● PROBLEMS TO WORK ON
1. List the six regions that the text on the electric vehicle study in Umbria places in southern Italy.
2. State whether each of these claims agrees with the text on the electric vehicle study in Umbria, answering yes or no and quoting the words that decide it: (a) the questionnaire was pre-tested with a group of 30 faculty members; (b) 421 valid responses were received; (c) women make up 39% of the faculty sample.

● EXTRACT
□ □ □ □ □
The rate of diffusion of EVs in Italy is very low and its impact on the total automotive market is really small. In December 2017, the share of BEVs and hybrids (HEVs plus PHEVs) were around 0.15% and 3.78% of the total, respectively. Several barriers hinder the diffusion of EVs in Italy, like the EV purchase price, and range anxiety. Despite the fact that the rate of diffusion of EVs is currently very low, our study aims to investigate consumers’ preferences for EVs in order to highlight some patterns for EVs deployment.
Our study has been conducted in Umbria (Italy is subdivided into 20 Regions, of which eight are in northern Italy (Aosta Valley, Piedmont, Liguria, Lombardy, Emilia-Romagna, Veneto, Friuli-Venezia Giulia, Trentino Alto-Adige); four are in central Italy (Lazio, Marche, Tuscany and Umbria); six are in southern Italy (Abruzzo, Apulia, Basilicata, Calabria, Campania and Molise); and two are insular Italy (Sardinia and Sicily), all of which have different characteristics.) Umbria is a region of central Italy, also known as the country’s ‘green heart’, and characterized by medieval hill towns. Umbria ranks in 17° place among the 20 regions by demographic size (888,908 inhabitants in 2017). Perugia, situated on a hill, is the regional capital; it is an Italian medium-sized city with around 167,000 inhabitants. Perugia is known as a university town, with the University of Perugia founded in 1308 (about 34,000 students), and the University for Foreigners (5000 students). The University of Perugia is representative of Italian and European universities, given the highly globalised education system in Europe (see for instance the Bologna reforms that help to increase compatibility between education systems to makes it easier for students to move within Europe) [68].
A web-based questionnaire has been developed to collect data from a university sample of 450 individuals, from February to June 2015, in Perugia. The sample consisting of two groups, students and faculty members, and medium to high education-level individuals, allows us: (i) to detect the role of respondents age in determining the preferences toward EVs for their implementation in a successful way; and (ii) to take into account an important consumer segment with strong potential and opportunity for innovations, such as EVs. We received 421 valid responses (questionnaires are available from the authors upon request) involving 316 students and 105 faculty members of the University of Perugia. The questionnaire was pre-tested through face-to-face interviews with a group of 30 students [69], and it was prepared by taking into account complex criteria from the related literature, such as costs, benefits, performance, appeal, status [70,71,72].
For the students, the sample comprises of 45% female, 90% come from the area of Perugia, the average annual household income ranges between €20,001 and €30,000. For the faculty, the sample comprises of 39% female, the average annual household income of the whole faculty members sample is higher than €40,001.
As a daily transport routine, both students and faculty use private vehicles, driving on average less than 30 km daily, or buses. The sample for this study is a combination of students and faculty members, residing in Perugia and residing in other parts of Italy, travelling in Perugia to study and to work, respectively; so, with specific reference to the car and bus user groups, the sample for our analysis adequately represents the region’s population.

3.2. Data Analysis Method

The aim of this research is to find causal patterns that explain the consumers’ attitude toward EVs. Consequently, the fsQCA approach, which is able to find joint conditions that can explain a selected outcome, is used [73].
□ □ □ □ □
● DATA UNDER STUDY
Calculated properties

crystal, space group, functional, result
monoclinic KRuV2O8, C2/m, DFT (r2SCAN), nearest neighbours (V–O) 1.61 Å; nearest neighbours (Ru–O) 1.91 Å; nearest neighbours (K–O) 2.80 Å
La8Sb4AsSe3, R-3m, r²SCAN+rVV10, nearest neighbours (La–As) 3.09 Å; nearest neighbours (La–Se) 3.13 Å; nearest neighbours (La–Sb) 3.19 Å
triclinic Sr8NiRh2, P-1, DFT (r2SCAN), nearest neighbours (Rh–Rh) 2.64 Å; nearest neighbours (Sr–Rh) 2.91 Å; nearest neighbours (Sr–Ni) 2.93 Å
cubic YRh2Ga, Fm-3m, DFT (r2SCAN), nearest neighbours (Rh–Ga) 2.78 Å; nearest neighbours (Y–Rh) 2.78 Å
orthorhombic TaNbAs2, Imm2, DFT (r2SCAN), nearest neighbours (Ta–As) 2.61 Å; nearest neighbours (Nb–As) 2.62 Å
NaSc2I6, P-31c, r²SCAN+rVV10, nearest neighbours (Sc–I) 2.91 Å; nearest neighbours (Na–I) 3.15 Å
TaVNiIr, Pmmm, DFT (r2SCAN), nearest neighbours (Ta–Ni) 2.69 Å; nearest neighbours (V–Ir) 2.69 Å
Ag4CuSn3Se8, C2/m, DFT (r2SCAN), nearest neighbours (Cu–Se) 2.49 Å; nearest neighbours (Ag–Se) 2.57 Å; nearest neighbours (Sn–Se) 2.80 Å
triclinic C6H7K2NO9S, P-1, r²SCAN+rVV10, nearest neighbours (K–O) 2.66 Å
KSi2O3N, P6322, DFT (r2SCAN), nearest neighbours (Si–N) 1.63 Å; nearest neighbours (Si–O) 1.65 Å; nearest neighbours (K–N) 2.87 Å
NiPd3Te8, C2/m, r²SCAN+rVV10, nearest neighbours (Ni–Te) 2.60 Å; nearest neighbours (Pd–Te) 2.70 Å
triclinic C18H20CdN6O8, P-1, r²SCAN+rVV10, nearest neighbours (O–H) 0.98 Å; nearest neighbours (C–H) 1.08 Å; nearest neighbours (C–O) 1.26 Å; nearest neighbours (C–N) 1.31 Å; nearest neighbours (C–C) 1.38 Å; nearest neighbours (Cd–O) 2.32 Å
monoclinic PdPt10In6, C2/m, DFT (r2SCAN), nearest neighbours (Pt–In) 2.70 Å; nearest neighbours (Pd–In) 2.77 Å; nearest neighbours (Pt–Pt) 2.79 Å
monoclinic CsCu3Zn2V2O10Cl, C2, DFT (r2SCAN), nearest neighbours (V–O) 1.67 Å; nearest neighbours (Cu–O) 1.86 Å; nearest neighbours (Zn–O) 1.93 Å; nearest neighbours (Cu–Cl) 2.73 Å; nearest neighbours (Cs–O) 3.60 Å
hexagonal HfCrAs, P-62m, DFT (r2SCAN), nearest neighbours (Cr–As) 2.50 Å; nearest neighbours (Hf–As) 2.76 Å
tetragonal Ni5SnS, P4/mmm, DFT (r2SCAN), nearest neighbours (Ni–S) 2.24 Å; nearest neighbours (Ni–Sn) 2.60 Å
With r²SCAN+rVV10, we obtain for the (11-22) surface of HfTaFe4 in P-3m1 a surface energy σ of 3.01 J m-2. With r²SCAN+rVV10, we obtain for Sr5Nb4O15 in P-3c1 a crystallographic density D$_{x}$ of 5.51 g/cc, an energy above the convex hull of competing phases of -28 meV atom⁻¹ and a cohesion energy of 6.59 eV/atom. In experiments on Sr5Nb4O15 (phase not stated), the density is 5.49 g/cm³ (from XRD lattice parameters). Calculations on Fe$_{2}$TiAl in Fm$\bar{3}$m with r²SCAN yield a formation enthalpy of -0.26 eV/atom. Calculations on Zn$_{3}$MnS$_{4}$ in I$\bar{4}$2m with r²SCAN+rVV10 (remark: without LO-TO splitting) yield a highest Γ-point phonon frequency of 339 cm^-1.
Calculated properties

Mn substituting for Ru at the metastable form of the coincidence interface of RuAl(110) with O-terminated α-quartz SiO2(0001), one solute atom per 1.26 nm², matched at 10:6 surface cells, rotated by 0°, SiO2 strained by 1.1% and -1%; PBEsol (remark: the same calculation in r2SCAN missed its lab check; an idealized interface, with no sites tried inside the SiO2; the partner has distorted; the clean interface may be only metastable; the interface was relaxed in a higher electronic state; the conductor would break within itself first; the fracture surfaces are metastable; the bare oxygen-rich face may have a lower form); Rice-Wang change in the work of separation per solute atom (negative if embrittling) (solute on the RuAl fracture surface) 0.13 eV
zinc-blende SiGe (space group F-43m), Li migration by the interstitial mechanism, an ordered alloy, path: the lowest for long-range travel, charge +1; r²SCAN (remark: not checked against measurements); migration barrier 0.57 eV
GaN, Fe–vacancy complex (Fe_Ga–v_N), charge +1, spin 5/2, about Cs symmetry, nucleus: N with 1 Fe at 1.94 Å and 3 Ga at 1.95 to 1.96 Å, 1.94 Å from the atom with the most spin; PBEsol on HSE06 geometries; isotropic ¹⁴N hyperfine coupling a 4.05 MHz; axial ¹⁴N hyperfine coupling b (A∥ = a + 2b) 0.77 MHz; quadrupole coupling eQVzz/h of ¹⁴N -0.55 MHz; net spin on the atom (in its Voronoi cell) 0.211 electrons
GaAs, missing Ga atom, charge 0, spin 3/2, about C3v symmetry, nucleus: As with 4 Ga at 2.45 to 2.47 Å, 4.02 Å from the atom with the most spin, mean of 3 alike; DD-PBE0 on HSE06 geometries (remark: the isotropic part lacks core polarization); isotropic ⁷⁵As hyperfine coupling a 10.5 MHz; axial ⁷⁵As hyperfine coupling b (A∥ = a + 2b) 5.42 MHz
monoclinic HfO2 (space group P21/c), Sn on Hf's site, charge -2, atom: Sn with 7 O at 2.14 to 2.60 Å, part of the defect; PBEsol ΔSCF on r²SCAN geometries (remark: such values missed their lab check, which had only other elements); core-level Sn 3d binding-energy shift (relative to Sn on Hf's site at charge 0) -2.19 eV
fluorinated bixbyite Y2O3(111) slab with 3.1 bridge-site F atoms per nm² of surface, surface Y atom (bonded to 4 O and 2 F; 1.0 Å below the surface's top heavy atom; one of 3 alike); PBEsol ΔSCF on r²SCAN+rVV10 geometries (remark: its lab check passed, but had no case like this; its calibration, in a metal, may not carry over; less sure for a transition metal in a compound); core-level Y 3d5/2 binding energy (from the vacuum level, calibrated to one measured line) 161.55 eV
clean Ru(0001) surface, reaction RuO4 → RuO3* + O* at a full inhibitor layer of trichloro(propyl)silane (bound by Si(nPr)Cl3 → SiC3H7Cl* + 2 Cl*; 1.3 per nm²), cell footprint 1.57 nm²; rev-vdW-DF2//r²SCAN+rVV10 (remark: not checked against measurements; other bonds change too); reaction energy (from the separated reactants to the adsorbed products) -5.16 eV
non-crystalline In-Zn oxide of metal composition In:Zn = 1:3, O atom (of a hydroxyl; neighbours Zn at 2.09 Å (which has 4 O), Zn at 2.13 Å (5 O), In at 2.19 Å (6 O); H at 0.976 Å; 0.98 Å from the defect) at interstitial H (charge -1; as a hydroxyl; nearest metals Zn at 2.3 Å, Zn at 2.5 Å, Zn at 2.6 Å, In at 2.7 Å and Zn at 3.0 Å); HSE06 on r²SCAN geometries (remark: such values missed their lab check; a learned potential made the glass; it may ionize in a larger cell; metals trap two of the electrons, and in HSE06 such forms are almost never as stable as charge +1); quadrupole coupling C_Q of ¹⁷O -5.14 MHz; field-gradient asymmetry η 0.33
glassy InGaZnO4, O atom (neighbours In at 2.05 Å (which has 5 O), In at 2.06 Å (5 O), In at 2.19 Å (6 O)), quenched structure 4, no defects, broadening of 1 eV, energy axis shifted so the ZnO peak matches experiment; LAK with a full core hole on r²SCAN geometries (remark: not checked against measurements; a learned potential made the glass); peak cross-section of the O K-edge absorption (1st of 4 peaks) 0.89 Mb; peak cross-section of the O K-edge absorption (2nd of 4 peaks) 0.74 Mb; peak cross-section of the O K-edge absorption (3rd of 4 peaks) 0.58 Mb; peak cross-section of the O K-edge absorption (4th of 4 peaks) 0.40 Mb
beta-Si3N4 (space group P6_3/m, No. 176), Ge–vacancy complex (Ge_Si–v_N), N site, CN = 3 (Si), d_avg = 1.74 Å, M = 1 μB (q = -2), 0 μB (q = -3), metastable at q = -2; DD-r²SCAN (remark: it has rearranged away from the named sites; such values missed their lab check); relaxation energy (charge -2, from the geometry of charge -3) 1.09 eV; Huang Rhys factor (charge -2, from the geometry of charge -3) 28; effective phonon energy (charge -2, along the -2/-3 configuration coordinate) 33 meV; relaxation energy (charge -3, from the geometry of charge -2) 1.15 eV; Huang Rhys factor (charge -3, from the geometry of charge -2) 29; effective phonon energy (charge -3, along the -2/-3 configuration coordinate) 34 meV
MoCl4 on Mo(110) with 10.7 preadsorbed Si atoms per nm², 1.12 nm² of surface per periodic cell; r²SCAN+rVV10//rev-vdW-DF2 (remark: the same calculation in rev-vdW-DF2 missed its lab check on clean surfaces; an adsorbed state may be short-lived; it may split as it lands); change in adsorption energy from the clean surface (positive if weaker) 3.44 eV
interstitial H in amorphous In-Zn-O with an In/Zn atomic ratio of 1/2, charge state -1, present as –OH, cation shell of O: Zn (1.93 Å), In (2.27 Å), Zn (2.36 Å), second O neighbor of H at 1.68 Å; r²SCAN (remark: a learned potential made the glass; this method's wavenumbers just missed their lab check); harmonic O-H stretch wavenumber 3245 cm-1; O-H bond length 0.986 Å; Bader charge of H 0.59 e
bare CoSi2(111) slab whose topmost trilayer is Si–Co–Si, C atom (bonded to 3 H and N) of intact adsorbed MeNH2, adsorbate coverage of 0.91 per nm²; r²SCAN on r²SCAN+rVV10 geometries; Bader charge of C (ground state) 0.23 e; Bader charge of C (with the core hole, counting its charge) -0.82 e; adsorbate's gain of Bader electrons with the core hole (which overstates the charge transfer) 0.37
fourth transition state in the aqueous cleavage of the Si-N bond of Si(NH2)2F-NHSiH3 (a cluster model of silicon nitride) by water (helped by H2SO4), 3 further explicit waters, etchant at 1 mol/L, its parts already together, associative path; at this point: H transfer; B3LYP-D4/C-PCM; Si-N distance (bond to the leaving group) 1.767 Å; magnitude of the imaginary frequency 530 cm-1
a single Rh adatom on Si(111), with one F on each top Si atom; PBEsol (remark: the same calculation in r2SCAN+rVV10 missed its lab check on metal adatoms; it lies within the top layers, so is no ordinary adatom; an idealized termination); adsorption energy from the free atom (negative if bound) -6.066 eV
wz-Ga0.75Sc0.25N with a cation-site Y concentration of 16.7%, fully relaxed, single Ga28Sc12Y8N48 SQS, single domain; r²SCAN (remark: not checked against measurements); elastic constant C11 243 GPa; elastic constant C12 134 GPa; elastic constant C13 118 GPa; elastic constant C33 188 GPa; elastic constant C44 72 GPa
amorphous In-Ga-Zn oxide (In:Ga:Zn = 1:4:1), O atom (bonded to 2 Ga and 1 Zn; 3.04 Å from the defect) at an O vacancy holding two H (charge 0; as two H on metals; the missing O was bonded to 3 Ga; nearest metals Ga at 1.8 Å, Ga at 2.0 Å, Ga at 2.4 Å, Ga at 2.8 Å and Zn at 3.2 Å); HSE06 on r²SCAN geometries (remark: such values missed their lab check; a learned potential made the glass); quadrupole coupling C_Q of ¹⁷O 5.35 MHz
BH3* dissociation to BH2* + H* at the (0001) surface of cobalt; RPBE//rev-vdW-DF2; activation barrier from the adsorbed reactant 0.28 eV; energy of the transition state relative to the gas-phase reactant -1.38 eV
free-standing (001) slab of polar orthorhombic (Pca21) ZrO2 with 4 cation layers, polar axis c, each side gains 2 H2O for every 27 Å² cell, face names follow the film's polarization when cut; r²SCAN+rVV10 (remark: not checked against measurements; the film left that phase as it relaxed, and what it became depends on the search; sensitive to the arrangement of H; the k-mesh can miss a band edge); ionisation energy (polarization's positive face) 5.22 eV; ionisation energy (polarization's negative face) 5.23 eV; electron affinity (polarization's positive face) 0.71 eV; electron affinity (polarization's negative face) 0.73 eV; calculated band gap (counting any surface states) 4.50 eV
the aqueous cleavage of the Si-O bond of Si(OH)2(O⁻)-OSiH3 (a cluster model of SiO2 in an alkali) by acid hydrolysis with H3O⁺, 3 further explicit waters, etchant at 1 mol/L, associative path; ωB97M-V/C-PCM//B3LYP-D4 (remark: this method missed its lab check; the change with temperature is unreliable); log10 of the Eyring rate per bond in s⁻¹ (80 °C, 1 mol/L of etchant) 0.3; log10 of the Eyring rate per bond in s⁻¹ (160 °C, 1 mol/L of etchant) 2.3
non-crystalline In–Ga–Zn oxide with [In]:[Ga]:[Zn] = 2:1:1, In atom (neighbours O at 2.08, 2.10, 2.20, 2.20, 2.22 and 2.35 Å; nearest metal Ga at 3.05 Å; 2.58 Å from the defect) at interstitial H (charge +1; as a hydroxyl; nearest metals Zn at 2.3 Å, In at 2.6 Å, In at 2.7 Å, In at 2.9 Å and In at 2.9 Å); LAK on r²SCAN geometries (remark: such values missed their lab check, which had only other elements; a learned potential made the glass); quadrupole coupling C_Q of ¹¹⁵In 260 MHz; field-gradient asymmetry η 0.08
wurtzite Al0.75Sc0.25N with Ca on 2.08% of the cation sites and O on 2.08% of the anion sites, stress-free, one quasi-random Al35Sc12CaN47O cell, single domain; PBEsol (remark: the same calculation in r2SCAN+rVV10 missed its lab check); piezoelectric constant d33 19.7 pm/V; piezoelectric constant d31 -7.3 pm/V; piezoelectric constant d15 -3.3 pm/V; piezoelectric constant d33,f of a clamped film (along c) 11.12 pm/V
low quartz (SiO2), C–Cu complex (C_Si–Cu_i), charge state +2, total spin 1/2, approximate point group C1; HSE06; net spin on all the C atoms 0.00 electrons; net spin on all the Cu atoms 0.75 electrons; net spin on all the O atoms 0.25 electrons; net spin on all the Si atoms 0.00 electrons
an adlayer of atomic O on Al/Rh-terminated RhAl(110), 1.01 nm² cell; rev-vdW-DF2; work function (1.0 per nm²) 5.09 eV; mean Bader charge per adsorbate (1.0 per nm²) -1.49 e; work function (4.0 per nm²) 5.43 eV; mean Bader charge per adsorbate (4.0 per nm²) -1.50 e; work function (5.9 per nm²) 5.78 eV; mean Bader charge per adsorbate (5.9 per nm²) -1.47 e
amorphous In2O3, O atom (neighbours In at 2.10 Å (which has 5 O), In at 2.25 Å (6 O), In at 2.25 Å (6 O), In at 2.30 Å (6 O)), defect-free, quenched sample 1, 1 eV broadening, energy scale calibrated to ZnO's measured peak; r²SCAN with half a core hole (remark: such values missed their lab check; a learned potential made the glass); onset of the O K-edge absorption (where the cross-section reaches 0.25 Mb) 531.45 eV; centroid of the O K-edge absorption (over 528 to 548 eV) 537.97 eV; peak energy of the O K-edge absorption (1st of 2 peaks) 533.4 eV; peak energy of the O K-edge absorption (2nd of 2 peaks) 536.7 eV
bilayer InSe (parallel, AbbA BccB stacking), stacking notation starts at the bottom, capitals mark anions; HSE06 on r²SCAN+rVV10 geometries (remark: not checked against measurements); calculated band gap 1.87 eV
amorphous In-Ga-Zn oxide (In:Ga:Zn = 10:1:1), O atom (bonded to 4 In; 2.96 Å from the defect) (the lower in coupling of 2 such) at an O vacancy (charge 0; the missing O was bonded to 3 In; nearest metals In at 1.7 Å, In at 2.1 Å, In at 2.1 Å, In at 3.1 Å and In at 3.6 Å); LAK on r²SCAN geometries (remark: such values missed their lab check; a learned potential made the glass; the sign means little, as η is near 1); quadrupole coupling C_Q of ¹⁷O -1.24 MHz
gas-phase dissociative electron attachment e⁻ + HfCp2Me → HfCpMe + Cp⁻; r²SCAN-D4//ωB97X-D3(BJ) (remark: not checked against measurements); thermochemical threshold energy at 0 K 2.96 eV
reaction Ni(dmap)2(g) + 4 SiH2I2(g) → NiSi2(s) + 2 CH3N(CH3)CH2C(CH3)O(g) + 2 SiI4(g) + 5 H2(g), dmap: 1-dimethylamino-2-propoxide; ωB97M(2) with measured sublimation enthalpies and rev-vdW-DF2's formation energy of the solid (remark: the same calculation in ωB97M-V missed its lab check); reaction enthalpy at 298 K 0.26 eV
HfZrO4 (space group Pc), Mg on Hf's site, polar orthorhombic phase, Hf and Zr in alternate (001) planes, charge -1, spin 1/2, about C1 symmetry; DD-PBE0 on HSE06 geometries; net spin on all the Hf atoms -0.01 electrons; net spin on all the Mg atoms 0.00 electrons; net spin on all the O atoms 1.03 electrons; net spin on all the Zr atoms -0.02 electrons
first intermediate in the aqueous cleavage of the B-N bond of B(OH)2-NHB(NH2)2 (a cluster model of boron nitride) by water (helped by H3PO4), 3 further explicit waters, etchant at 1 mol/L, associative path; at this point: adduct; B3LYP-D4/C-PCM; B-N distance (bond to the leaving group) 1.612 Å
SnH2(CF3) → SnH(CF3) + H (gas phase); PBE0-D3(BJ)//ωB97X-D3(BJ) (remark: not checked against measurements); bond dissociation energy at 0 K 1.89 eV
□ □ □ □ □
● SOLUTIONS TO THE TASKS
1. Abruzzo, Apulia, Basilicata, Calabria, Campania and Molise.

2.
(a) No: "The questionnaire was pre-tested through face-to-face interviews with a group of 30 students"
(b) Yes: "We received 421 valid responses"
(c) Yes: "For the faculty, the sample comprises of 39% female"